What you have to do
Beginning at the line containing "Within HSE06, CaK3HP2O8" in the material below and ending at the line containing "Within PBEsol, a Fe-on-Mo", return each line exactly and add nothing.

Data for review

◇ ◇ ◇ ◇ ◇ ◇ ◇

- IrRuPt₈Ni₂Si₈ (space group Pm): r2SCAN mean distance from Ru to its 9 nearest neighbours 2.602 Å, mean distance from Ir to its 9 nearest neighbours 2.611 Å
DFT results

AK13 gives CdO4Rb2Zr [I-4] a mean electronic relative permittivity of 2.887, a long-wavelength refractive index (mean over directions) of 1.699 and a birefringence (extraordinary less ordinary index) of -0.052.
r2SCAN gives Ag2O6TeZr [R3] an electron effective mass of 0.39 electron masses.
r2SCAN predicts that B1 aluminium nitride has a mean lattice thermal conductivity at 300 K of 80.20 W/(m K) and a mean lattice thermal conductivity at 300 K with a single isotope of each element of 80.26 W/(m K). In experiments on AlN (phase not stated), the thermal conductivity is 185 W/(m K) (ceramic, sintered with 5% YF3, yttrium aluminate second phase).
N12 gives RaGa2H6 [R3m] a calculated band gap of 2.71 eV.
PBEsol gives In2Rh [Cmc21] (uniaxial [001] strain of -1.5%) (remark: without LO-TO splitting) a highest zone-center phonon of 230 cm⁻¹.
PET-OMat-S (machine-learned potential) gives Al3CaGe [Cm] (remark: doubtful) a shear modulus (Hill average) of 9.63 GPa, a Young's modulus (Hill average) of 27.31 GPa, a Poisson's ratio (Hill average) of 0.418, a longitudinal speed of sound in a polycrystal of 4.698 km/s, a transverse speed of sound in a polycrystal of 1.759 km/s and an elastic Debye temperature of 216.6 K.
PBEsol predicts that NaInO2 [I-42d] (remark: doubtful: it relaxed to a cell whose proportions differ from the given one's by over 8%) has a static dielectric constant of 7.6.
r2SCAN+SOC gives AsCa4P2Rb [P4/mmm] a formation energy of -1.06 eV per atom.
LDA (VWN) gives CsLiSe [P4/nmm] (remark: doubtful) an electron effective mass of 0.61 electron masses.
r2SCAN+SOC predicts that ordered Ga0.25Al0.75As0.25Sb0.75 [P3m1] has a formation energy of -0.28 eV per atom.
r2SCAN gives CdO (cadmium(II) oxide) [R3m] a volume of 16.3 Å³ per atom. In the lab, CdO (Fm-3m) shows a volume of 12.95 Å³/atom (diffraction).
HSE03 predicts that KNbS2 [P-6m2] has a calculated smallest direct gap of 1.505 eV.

◇ ◇ ◇ ◇ ◇ ◇ ◇

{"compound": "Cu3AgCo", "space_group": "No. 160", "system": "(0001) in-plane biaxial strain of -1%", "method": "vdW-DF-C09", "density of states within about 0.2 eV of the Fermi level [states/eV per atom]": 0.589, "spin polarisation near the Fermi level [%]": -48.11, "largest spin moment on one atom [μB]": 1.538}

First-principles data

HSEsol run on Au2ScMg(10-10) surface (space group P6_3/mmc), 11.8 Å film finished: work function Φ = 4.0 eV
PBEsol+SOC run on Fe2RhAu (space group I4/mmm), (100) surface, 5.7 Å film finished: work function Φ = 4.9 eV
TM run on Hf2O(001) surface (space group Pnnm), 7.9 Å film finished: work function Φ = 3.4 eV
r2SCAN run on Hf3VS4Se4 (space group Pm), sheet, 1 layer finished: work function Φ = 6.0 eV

◇ ◇ ◇ ◇ ◇ ◇ ◇

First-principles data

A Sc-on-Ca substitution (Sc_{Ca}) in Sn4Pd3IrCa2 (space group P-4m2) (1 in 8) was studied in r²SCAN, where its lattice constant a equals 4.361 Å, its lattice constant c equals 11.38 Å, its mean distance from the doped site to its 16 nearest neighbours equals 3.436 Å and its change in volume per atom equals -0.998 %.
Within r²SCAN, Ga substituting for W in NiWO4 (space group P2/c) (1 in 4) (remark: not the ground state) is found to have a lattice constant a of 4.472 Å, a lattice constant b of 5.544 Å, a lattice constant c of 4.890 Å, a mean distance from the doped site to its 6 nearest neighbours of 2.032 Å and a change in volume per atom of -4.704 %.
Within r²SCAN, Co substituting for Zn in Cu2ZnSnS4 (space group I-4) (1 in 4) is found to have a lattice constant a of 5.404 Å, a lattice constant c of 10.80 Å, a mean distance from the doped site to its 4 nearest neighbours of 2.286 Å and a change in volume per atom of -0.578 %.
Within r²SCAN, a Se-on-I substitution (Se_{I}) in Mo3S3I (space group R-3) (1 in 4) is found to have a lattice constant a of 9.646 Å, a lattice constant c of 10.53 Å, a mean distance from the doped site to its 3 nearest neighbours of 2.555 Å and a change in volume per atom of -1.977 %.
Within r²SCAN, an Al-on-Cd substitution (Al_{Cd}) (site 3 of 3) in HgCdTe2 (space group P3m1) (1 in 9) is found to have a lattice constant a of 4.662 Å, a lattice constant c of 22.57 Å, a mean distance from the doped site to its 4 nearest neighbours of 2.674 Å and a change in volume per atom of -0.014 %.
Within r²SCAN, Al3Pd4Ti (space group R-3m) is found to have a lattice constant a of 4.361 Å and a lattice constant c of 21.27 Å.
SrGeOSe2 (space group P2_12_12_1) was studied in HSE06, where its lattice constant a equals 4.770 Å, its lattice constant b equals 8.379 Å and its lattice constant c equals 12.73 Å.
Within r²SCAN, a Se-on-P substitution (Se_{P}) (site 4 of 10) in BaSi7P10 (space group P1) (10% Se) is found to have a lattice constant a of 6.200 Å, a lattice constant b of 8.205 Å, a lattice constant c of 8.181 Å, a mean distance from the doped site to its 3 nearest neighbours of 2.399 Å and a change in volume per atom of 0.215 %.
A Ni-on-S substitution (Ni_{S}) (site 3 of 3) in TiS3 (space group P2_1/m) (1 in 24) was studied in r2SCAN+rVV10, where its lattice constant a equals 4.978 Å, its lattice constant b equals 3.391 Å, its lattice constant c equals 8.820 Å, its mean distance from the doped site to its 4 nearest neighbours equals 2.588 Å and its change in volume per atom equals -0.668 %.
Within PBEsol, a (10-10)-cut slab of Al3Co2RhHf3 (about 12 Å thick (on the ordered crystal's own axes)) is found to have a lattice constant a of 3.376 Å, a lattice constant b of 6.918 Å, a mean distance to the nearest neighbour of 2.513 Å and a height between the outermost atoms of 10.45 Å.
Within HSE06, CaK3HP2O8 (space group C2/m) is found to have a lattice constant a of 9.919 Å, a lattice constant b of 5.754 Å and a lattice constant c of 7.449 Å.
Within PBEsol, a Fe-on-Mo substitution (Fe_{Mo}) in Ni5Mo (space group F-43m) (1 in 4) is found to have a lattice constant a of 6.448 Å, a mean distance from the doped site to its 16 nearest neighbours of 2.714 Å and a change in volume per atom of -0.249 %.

◇ ◇ ◇ ◇ ◇ ◇ ◇

The completed task
Within HSE06, CaK3HP2O8 (space group C2/m) is found to have a lattice constant a of 9.919 Å, a lattice constant b of 5.754 Å and a lattice constant c of 7.449 Å.
Within PBEsol, a Fe-on-Mo substitution (Fe_{Mo}) in Ni5Mo (space group F-43m) (1 in 4) is found to have a lattice constant a of 6.448 Å, a mean distance from the doped site to its 16 nearest neighbours of 2.714 Å and a change in volume per atom of -0.249 %.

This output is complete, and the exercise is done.